Interesting problem. And a good chance to learn some new things about enhanced XLMV2 engine options that make it easier to deal with XML files that are inside of ZIP files (such as XLSX files).
So basically what I see is that the XLSX file has an XML file named xl/workbook.xml that contains a SHEETS tab with the worksheet names. And potentially it also has a RANGES tag that has the list of named ranges (if any exist). It might also have files named xl/worksheets/_rels/sheet<#>.xml.rels where the # is the suffix on the ID tag for the SHEET. In these xml.rels files are RELATIONSHIP tags which have a field named TARGET that might point to files with names like ../tables/table<#>.xml. Those table#.xml files will have NAME and RANGE tags.
━━━━━━━━━━━━━━━━
▶ [ASSIGNMENT] According to the post on reading XLSX files with the XLMV2 engine, which XML file contains a SHEETS tab with the worksheet names?

▶ [DATASET RECORDS]
━━━━━━━━━━━━━━━━
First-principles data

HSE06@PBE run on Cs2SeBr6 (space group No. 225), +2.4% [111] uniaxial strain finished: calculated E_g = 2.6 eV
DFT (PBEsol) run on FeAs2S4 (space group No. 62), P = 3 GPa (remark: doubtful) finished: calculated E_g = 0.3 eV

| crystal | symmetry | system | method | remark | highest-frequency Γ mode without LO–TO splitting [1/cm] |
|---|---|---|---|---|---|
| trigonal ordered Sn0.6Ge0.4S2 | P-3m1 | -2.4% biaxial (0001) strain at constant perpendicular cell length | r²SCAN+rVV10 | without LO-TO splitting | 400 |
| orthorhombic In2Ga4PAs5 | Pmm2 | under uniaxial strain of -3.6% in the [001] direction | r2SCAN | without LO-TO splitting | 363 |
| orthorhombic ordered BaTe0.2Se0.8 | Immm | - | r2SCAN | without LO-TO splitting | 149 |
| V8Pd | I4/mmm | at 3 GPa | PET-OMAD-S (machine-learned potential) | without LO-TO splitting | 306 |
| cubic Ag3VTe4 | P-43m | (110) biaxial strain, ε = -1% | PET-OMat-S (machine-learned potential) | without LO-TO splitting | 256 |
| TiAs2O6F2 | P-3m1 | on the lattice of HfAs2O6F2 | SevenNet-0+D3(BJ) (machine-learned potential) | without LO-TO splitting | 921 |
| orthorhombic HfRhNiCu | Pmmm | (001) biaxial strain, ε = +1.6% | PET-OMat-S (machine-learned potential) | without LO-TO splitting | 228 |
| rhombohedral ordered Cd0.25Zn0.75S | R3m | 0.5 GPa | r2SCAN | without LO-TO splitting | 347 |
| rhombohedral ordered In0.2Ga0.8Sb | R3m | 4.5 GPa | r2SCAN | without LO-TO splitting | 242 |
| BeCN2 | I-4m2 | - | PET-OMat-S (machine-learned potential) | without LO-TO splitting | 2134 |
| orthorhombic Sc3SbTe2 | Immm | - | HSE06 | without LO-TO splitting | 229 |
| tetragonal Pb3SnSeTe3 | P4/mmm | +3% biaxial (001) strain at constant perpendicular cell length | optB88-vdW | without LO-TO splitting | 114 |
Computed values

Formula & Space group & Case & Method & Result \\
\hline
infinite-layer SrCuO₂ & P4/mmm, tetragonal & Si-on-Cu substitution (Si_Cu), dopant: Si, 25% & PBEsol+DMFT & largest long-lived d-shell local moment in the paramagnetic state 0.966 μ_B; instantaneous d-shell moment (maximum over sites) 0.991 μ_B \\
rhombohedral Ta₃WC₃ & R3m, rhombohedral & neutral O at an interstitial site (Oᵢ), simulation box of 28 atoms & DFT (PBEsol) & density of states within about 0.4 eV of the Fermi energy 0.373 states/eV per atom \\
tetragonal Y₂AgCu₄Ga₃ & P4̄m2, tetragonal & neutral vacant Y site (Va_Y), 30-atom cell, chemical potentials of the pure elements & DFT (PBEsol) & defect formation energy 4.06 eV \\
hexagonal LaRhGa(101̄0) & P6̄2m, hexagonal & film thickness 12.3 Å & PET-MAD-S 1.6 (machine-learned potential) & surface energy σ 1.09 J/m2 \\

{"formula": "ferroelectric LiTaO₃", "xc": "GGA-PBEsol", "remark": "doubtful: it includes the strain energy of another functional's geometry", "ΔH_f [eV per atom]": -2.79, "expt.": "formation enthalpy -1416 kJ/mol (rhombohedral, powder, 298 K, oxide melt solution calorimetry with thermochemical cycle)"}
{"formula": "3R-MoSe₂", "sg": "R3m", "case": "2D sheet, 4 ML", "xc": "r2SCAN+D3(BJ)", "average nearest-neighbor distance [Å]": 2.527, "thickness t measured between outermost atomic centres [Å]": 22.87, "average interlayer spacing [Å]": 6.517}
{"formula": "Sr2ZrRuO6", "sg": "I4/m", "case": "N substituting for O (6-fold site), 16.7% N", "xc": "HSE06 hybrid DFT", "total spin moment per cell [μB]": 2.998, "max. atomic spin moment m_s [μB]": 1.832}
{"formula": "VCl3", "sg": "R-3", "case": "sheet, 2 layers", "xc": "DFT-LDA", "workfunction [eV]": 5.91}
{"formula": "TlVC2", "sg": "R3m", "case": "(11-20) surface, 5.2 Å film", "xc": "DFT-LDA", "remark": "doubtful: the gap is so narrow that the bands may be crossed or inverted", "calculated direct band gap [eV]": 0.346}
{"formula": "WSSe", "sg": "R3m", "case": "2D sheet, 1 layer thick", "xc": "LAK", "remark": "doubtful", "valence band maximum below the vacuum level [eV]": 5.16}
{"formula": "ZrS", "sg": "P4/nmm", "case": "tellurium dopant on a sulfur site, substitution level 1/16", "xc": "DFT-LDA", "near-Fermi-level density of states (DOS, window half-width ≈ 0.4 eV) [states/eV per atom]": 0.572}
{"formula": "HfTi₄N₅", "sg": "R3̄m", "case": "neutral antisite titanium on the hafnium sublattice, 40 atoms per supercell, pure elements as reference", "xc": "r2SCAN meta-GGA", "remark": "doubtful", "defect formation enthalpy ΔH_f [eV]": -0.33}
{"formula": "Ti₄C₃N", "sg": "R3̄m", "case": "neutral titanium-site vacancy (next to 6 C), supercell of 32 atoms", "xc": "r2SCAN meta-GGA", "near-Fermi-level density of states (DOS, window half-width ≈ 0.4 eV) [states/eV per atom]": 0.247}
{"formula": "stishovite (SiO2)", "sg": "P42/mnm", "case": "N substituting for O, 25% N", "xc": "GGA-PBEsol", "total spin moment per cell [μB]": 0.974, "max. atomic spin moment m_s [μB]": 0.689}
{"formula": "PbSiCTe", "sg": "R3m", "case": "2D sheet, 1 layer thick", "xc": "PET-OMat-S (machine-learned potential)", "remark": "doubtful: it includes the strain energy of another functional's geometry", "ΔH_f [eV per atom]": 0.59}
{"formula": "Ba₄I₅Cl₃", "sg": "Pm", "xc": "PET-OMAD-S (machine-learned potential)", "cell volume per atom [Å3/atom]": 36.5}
━━━━━━━━━━━━━━━━
▶ [THE COMPLETED TASK] xl/workbook.xml